At the scale I’m trying to generate for, this noise function has a decent performance impact.
this is pretty much the standard nose from GLSL.
if you want it to run faster. consider generate a noise buffer and access it by index. It’s the same technique as noise map.
It is difficult to suggest something because we don’t know how the noise is being used and what properties of this noise are strongly desired. If it were me and a 3-4x improvement was worth a few hours of effort, I would do the following:
Convert the float2, 3, and 4 into multiple floats, such as float2 v becoming float v_x and v_y.
Reimplement the function calls for dot products and the permute function.
Change the conditional operator to use math.select.
Check if autovectorization works. If not, continue.
Change v_x and v_y to be float4 instead of float.

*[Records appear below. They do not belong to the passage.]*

Computed values

Compound, Space group, System, expt., Theory, Remark, Result
hexagonal BaNiO3, "P6_3mc, No. 186", -, -, DFT (PBEsol), doubtful, mean electronic relative permittivity 6.471; long-wavelength refractive index (mean over directions) 2.544
rhombohedral K2BaMo2O8, "R-3m, No. 166", +2% axial strain in the [1-100] direction, -, r²SCAN+D3(BJ)-ATM, -, mean electronic relative permittivity 2.924; long-wavelength refractive index (mean over directions) 1.710
orthorhombic Rb4HICl2, "Cmmm, No. 65", -, -, DFT (r2SCAN), -, mean electronic relative permittivity 2.469; long-wavelength refractive index (mean over directions) 1.571
tetragonal K5LiO2Po, "P4/mmm, No. 123", -, -, DFT (PBEsol), doubtful, mean electronic relative permittivity 3.696; long-wavelength refractive index (mean over directions) 1.922
wurtz-stannite MgCu2SiSe4, -, +2.4% axial strain in the [010] direction, -, DFT (r2SCAN), doubtful, mean electronic relative permittivity 7.051; long-wavelength refractive index (mean over directions) 2.655
rhombohedral ZnInPS, "R3m, No. 160", -, -, DFT (r2SCAN), doubtful, mean electronic relative permittivity 7.301; mean lattice thermal conductivity at 300 K 13.50 W/(m K); lattice thermal conductivity across the c axis at 300 K 12.42 W/(m K); lattice thermal conductivity along the c axis at 300 K 15.68 W/(m K); mean lattice thermal conductivity at 300 K with a single isotope of each element 13.72 W/(m K); long-wavelength refractive index (mean over directions) 2.702
monoclinic Ga2Se3, -, -, Ga2Se3 (F-43m): refractive index = 2.7 (Wemple-DiDomenico fit to the index from reflectance below the gap); Ga2Se3 (phase not stated): electronic permittivity = 8.9, DFT (PBEsol), doubtful, mean electronic relative permittivity 8.522; long-wavelength refractive index (mean over directions) 2.919
tetragonal MgSnN2, "I-42d, No. 122", -, -, DFT (PBEsol), doubtful, mean electronic relative permittivity 6.386; long-wavelength refractive index (mean over directions) 2.527
monoclinic BaNb2O6, "C2/m, No. 12", -, -, DFT (r2SCAN), -, mean electronic relative permittivity 3.891; long-wavelength refractive index (mean over directions) 1.972
ZnGa2STe2Se, P1, +1.6% biaxial strain in the (100) plane, -, DFT (PBEsol), doubtful, mean electronic relative permittivity 9.128; long-wavelength refractive index (mean over directions) 3.021
hexagonal RbICl2, "P6_3/mmc, No. 194", -, -, DFT (PBEsol), -, mean electronic relative permittivity 2.572; long-wavelength refractive index (mean over directions) 1.604; birefringence (extraordinary less ordinary index) 0.446
AgIrS2, P-3m1, -, -, r²SCAN+D3(BJ)-ATM, doubtful, mean electronic relative permittivity 14.75; long-wavelength refractive index (mean over directions) 3.840
rhombohedral CaMgSe2, "R-3m, No. 166", -, -, EV93, -, mean electronic relative permittivity 5.723; long-wavelength refractive index (mean over directions) 2.392; birefringence (extraordinary less ordinary index) 0.010
rhombohedral CsRhS2, "R-3m, No. 166", -, -, DFT (PBEsol), doubtful, mean electronic relative permittivity 11.15; mean lattice thermal conductivity at 300 K 7.115 W/(m K); lattice thermal conductivity across the c axis at 300 K 9.461 W/(m K); lattice thermal conductivity along the c axis at 300 K 2.422 W/(m K); mean lattice thermal conductivity at 300 K with a single isotope of each element 7.156 W/(m K); long-wavelength refractive index (mean over directions) 3.340
monoclinic BeInAlSe2S2, "C2, No. 5", -, -, DFT (r2SCAN), -, mean electronic relative permittivity 5.557; long-wavelength refractive index (mean over directions) 2.357
trigonal SrTa2O6, "P-31m, No. 162", -, -, DFT (PBEsol), -, mean electronic relative permittivity 4.077; long-wavelength refractive index (mean over directions) 2.019; birefringence (extraordinary less ordinary index) -0.332
monoclinic Ag2PbZrS2Se2, "C2, No. 5", -, -, DFT (r2SCAN), doubtful, mean electronic relative permittivity 8.206; long-wavelength refractive index (mean over directions) 2.865
tetragonal LiAgSO4, "I-4, No. 82", -, -, DFT (LDA), -, mean electronic relative permittivity 2.663; long-wavelength refractive index (mean over directions) 1.632; birefringence (extraordinary less ordinary index) 0.017
tetragonal RbKMgGeO4, "I-4, No. 82", -, -, BLYP, -, mean electronic relative permittivity 2.768; long-wavelength refractive index (mean over directions) 1.664; birefringence (extraordinary less ordinary index) -0.013
SrSc2O4, Cmcm, -, -, AK13, -, mean electronic relative permittivity 4.172; long-wavelength refractive index (mean over directions) 2.042
spinel CaIn2S4, -, -, -, r²SCAN+D3(BJ)-ATM, -, mean electronic relative permittivity 5.417; long-wavelength refractive index (mean over directions) 2.328; birefringence (extraordinary less ordinary index) 0.000
orthorhombic HgMg3Te2Se2, "Cmm2, No. 35", -, -, DFT (r2SCAN), -, mean electronic relative permittivity 5.943; long-wavelength refractive index (mean over directions) 2.438
ThNF, R-3m, -, -, DFT (r2SCAN), -, mean electronic relative permittivity 4.916; long-wavelength refractive index (mean over directions) 2.217; birefringence (extraordinary less ordinary index) -0.269
monoclinic Cs2H2SeS, "Pm, No. 6", -, -, r²SCAN+D3(BJ)-ATM, -, mean electronic relative permittivity 2.765; long-wavelength refractive index (mean over directions) 1.663
trigonal RbPbTlBr6, "P312, No. 149", "+1.5% (11-20) biaxial strain, out-of-plane dimension fixed", -, DFT (r2SCAN), -, mean electronic relative permittivity 3.350; long-wavelength refractive index (mean over directions) 1.830
tetragonal NaAg4I5, "I4/mmm, No. 139", -, -, r²SCAN+D3(BJ)-ATM, -, mean electronic relative permittivity 5.665; long-wavelength refractive index (mean over directions) 2.380; birefringence (extraordinary less ordinary index) -0.020
tetragonal CdMgSSe, "P-4m2, No. 115", -, -, r²SCAN+D4, -, mean electronic relative permittivity 4.865; long-wavelength refractive index (mean over directions) 2.206; birefringence (extraordinary less ordinary index) -0.014
Zn2SnSe4, I-4, at 1.5 GPa, -, DFT (PBEsol), doubtful, mean electronic relative permittivity 9.199; long-wavelength refractive index (mean over directions) 3.033
trigonal Ca2SF2, "P-3m1, No. 164", -, -, DFT (r2SCAN), -, mean electronic relative permittivity 3.173; long-wavelength refractive index (mean over directions) 1.781; birefringence (extraordinary less ordinary index) -0.081
rhombohedral BiGaF6, "R-3, No. 148", at the lattice parameters of BiInF6, -, DFT (PBEsol), "doubtful: a control may not isolate what it is meant to, or may not be quite as described", mean electronic relative permittivity 2.447
ZnHg3W2O8, P1, -, -, DFT (PBEsol), -, mean electronic relative permittivity 6.106; long-wavelength refractive index (mean over directions) 2.471
cubic Cs2NaAlBr6, "Fm-3m, No. 225", -, -, DFT (PBEsol), -, mean electronic relative permittivity 3.342; long-wavelength refractive index (mean over directions) 1.828; birefringence (extraordinary less ordinary index) 0.000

Change local variables to also be float4 wherever the compiler complains about assigning a float4 to a float.
Thanks for the detailed step by step, that will definitely help going down that path.
Is there any good place to see why the compiler chose not to vectorize the code? The ExpectVectorized assertion is helpful, but it doesn’t give you any indication of what specific code triggered it, or why. Which leaves a process of elimination to find the culprit.
What is the best practice for benchmarking these burst calls directly?
At the moment I’m measuring it loosely via calls from a ECS system Entities.ForEach, but that has somewhat variable performance depending on what else is going on in the game/Unity.